**To do:** Among the entries beneath this sentence, how many lines include the word "density"? Only the number is wanted.
══ Dataset records ══
{"compound": "CoIr", "space_group": "R-3m", "method": "LAK", "D(E) averaged from about 0.4 eV below to about 0.4 eV above EF [states/eV per atom]": 1.002, "largest on-site spin moment [Bohr magnetons]": 2.036}
{"compound": "paraelectric hexagonal MnYO3", "method": "GGA-PBE", "lattice parameter a [Å]": 3.606, "c lattice constant [Å]": 11.32, "calculated density [g cm⁻³]": 4.999, "mean NN distance [Å]": 1.999, "measured": "MnYO3 (hexagonal, P63cm): density 5.14 g/cm³ (single crystal)"}
{"compound": "Hg2SSe", "space_group": "R-3m", "method": "GGA-PBE", "mean atomic volume [Å³ per atom]": 23.1}
{"compound": "RuLaSi3", "space_group": "I4mm", "method": "GGA-PBE", "mean atomic volume [Å³ per atom]": 18.2}
{"compound": "kalsilite (KAlSiO4)", "space_group": "P63", "method": "HSE", "calculated smallest valence-to-conduction band gap at the same k-point [eV]": 6.447}
{"compound": "Ga4N3P", "space_group": "P-6m2", "method": "vdW-DF", "calculated band gap Eg [eV]": 0.26}
{"compound": "InSc4N5", "space_group": "I4/mmm", "method": "GGA-PBE", "K0 [GPa]": 189}
{"compound": "defect chalcopyrite In2ZnSe4", "system": "+2% (001) biaxial strain", "method": "PET-OMAD-S (machine-learned potential)", "lowest zone-center optical phonon frequency (negative if imaginary) [cm-1]": 67.05}
{"compound": "Fe6GaSn", "space_group": "P-6m2", "method": "GGA-PBEsol", "ΔEf [eV per atom]": -0.04}
{"compound": "SrZrO3", "space_group": "Cmcm", "method": "GGA-PBEsol", "ΔEf [eV per atom]": -3.41, "measured": "SrZrO3 (Pnma): formation enthalpy -1767.3 kJ/mol, or -3.6634 eV/atom (298 K)"}
{"compound": "Zr2CN", "space_group": "R-3m", "method": "GGA-PBEsol", "lowest zone-center optical phonon frequency (negative if imaginary) [cm-1]": 172.7}
{"compound": "wurtzite CdSe", "method": "TPSS", "mean atomic volume [Å³ per atom]": 29.8, "measured": "volume 28.05 Å³/atom (diffraction)"}
{"compound": "AgYGe", "space_group": "P-62m", "system": "-1% uniaxial strain parallel to [11-20]", "method": "GGA-PBEsol", "remark": "doubtful: the k-mesh, or the interpolation on it, may be too coarse", "D(E) averaged from about 0.2 eV below to about 0.2 eV above EF [states/eV per atom]": 0.144}
{"compound": "MoWS4", "space_group": "P-6m2", "method": "HSE", "calculated band gap Eg [eV]": 1.36, "measured": "MoWS4 (alloy, P63/mmc): band gap 1.4 eV (photoluminescence at ambient conditions)"}
{"compound": "GaIn3PAs3", "space_group": "R3m", "system": "-1.5% uniaxial strain parallel to [11-20]", "method": "PW91", "total energy per atom referenced to zero strain [meV atom⁻¹]": 1.383, "uniaxial stress (tension positive) [GPa]": -1.105}
{"compound": "Na2TaNbO6", "space_group": "Fm-3m", "system": "at 12 GPa", "method": "GGA-PBEsol", "calculated band gap Eg [eV]": 2.01}
{"compound": "SnPbCs2Br6", "space_group": "P4/mmm", "system": "+2.4% (110) biaxial strain", "method": "GGA-PBE", "lattice strain perpendicular to the (110) planes [%]": -2.181}
{"compound": "hcp Hf", "space_group": "P63/mmc", "system": "-1.5% biaxial strain in the (10-10) plane", "method": "GGA-PBEsol", "c lattice constant [Å]": 4.915, "calculated density [g cm⁻³]": 14.03, "mean NN distance [Å]": 3.053, "minimum first-shell coordination distance d_min of Hf [Å]": 3.053, "longest Hf–X distance (X = first-shell neighbor) [Å]": 3.173, "lattice strain perpendicular to the (10-10) planes [%]": 1.162, "measured": "unstrained Hf (hcp (A3), P63/mmc): a = 3.188, c = 5.044 Å (293 K); unstrained Hf (hcp, P63/mmc): density 13.3 g/cm³ (298 K)"}
{"compound": "LiNaAs2Se4", "space_group": "Cm", "method": "HSE", "calculated band gap Eg [eV]": 0.91}
{"compound": "SnSiC2", "space_group": "P3m1", "system": "-3% [0001] uniaxial strain, lateral dimensions fixed", "method": "RPBE", "calculated smallest valence-to-conduction band gap at the same k-point [eV]": 2.188}
{"compound": "zinc blende SiGe", "space_group": "F-43m", "system": "+1.8% shear deformation between [110] and [001]", "method": "TPSS", "calculated smallest valence-to-conduction band gap at the same k-point [eV]": 1.516}
{"compound": "NiFe2Mn3", "space_group": "Pmm2", "method": "MEAM (force field)", "K0 [GPa]": 153}
{"compound": "TaPI", "space_group": "P-6m2", "system": "P-6m2 ordered phase, 30% dissimilar pairs", "method": "r2SCAN+D3(BJ)", "mean atomic volume [Å³ per atom]": 22.1}
{"compound": "CdMgCl4", "space_group": "P2/m", "method": "PBE+D3(BJ)", "mean atomic volume [Å³ per atom]": 23.6}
═══
**Written solution:** 2